> _Directions for this task_
Reproduce each line from the first in the data through the line that contains "97.87 degrees & - \\" exactly; give nothing else.

============

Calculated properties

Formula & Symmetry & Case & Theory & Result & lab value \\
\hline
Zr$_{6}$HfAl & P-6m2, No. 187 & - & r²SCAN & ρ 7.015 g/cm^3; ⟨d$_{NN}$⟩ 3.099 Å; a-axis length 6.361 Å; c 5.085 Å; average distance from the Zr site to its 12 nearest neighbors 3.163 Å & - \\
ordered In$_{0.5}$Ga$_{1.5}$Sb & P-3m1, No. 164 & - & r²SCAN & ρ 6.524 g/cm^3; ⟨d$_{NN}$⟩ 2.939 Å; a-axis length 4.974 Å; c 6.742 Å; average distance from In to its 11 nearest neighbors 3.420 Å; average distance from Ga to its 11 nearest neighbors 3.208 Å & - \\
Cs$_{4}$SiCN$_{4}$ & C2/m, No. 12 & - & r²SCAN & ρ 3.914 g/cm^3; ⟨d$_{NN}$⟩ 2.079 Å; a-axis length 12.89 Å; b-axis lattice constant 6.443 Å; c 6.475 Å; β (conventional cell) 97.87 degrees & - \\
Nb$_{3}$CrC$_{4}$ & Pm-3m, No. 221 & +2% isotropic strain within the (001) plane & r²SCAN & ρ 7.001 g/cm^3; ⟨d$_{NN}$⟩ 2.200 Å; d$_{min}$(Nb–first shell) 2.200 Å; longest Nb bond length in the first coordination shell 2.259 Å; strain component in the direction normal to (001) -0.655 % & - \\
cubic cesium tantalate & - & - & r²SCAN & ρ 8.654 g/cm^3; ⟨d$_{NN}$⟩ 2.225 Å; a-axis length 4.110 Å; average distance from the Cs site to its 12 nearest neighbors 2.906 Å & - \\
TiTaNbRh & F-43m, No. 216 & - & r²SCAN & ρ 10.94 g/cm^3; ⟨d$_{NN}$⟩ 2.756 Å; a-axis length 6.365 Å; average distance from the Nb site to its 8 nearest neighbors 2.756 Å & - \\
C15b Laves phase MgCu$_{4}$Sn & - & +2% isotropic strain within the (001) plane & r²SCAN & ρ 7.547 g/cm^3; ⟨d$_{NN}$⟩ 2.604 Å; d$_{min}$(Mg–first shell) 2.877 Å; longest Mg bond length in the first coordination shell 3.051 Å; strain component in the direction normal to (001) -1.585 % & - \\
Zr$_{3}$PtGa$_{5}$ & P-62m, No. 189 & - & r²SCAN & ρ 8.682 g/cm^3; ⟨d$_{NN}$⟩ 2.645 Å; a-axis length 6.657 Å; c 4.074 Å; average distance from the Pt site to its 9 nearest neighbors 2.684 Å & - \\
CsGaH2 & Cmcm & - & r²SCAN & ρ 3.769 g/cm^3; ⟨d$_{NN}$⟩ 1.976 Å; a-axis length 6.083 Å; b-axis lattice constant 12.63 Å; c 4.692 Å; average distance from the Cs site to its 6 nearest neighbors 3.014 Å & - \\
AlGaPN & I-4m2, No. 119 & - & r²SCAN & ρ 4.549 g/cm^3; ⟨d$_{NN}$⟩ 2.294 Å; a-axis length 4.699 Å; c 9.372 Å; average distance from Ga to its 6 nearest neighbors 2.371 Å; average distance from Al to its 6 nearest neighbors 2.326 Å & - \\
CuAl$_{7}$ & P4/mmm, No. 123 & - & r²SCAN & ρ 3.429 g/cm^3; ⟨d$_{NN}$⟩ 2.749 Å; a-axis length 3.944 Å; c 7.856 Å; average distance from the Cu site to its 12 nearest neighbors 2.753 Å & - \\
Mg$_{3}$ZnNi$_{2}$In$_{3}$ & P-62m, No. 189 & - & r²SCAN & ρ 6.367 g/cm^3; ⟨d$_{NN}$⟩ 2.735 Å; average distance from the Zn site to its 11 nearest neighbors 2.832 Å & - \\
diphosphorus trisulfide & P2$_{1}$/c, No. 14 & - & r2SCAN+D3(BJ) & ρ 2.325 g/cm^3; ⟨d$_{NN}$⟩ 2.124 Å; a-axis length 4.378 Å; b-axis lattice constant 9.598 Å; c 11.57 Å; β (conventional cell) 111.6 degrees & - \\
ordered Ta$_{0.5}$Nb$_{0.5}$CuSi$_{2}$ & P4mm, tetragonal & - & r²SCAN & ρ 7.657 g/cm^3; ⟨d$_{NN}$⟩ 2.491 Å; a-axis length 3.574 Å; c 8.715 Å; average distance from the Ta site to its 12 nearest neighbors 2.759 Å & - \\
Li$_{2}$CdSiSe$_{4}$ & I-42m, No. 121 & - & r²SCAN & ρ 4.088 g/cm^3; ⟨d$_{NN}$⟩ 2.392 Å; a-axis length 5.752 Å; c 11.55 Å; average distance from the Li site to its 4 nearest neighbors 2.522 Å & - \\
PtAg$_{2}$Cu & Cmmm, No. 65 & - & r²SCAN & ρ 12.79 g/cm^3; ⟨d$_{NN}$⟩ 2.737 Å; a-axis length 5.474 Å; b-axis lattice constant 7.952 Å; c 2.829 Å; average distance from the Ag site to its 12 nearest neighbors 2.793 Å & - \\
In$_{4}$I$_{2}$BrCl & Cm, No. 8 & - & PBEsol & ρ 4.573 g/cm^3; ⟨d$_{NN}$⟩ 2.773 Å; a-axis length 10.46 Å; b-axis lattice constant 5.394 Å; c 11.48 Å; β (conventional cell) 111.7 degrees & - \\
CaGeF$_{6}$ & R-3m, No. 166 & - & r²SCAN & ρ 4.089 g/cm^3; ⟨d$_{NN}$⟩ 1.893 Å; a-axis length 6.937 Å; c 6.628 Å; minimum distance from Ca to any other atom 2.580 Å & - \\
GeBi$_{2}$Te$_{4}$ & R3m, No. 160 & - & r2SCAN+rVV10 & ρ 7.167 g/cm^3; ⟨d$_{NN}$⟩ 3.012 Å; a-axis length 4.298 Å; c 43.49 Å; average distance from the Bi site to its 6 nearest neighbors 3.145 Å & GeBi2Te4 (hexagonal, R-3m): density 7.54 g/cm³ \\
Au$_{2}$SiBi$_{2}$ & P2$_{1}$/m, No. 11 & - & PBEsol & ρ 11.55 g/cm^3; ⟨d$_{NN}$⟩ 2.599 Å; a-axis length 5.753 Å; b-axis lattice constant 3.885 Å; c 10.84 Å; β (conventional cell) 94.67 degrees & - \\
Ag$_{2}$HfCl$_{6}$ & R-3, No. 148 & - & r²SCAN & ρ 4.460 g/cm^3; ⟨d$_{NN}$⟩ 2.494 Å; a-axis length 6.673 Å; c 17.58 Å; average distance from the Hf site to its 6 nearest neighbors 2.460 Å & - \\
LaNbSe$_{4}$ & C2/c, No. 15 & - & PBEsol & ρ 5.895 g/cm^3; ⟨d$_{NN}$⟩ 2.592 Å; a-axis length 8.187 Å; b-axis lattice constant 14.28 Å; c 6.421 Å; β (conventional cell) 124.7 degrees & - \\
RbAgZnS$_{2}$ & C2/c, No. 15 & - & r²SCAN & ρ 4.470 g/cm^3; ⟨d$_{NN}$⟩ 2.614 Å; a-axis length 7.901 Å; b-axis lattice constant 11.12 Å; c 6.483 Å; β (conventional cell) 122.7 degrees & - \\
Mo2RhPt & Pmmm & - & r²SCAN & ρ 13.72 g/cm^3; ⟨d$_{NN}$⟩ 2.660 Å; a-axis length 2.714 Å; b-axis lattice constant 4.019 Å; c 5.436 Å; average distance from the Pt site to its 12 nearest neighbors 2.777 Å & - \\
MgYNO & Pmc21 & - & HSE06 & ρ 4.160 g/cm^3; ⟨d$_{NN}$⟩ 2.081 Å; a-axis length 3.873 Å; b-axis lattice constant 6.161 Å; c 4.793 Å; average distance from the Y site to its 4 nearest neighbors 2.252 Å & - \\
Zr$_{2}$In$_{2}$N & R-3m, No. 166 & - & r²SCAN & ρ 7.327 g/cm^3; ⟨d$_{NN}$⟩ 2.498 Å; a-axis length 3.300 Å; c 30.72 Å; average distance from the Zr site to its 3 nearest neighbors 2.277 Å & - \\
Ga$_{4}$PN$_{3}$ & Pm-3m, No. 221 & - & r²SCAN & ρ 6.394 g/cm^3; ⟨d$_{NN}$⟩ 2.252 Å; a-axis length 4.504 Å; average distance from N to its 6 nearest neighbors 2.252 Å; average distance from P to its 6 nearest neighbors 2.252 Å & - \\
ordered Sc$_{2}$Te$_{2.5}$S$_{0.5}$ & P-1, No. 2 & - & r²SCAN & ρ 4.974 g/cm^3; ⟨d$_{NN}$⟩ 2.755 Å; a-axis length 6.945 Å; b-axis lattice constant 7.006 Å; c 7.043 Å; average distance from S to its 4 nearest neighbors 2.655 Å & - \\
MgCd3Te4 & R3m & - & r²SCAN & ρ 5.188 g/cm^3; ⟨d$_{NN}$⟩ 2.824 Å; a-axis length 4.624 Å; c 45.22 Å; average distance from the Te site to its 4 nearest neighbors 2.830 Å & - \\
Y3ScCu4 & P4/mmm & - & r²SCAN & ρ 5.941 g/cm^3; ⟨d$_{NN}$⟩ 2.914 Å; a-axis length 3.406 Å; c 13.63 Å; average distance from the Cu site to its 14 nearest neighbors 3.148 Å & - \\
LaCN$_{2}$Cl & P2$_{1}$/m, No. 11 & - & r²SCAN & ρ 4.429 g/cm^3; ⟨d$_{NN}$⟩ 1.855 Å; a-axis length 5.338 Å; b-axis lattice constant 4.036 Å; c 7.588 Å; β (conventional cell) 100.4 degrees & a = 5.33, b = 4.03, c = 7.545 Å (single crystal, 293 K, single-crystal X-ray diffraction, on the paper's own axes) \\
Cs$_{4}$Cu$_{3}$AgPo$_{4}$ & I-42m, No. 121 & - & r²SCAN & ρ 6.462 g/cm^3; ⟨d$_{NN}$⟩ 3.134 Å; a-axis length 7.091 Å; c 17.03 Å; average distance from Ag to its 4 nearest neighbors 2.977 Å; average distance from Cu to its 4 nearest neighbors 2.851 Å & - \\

============

> _Exercise answer_
Calculated properties

Formula & Symmetry & Case & Theory & Result & lab value \\
\hline
Zr$_{6}$HfAl & P-6m2, No. 187 & - & r²SCAN & ρ 7.015 g/cm^3; ⟨d$_{NN}$⟩ 3.099 Å; a-axis length 6.361 Å; c 5.085 Å; average distance from the Zr site to its 12 nearest neighbors 3.163 Å & - \\
ordered In$_{0.5}$Ga$_{1.5}$Sb & P-3m1, No. 164 & - & r²SCAN & ρ 6.524 g/cm^3; ⟨d$_{NN}$⟩ 2.939 Å; a-axis length 4.974 Å; c 6.742 Å; average distance from In to its 11 nearest neighbors 3.420 Å; average distance from Ga to its 11 nearest neighbors 3.208 Å & - \\
Cs$_{4}$SiCN$_{4}$ & C2/m, No. 12 & - & r²SCAN & ρ 3.914 g/cm^3; ⟨d$_{NN}$⟩ 2.079 Å; a-axis length 12.89 Å; b-axis lattice constant 6.443 Å; c 6.475 Å; β (conventional cell) 97.87 degrees & - \\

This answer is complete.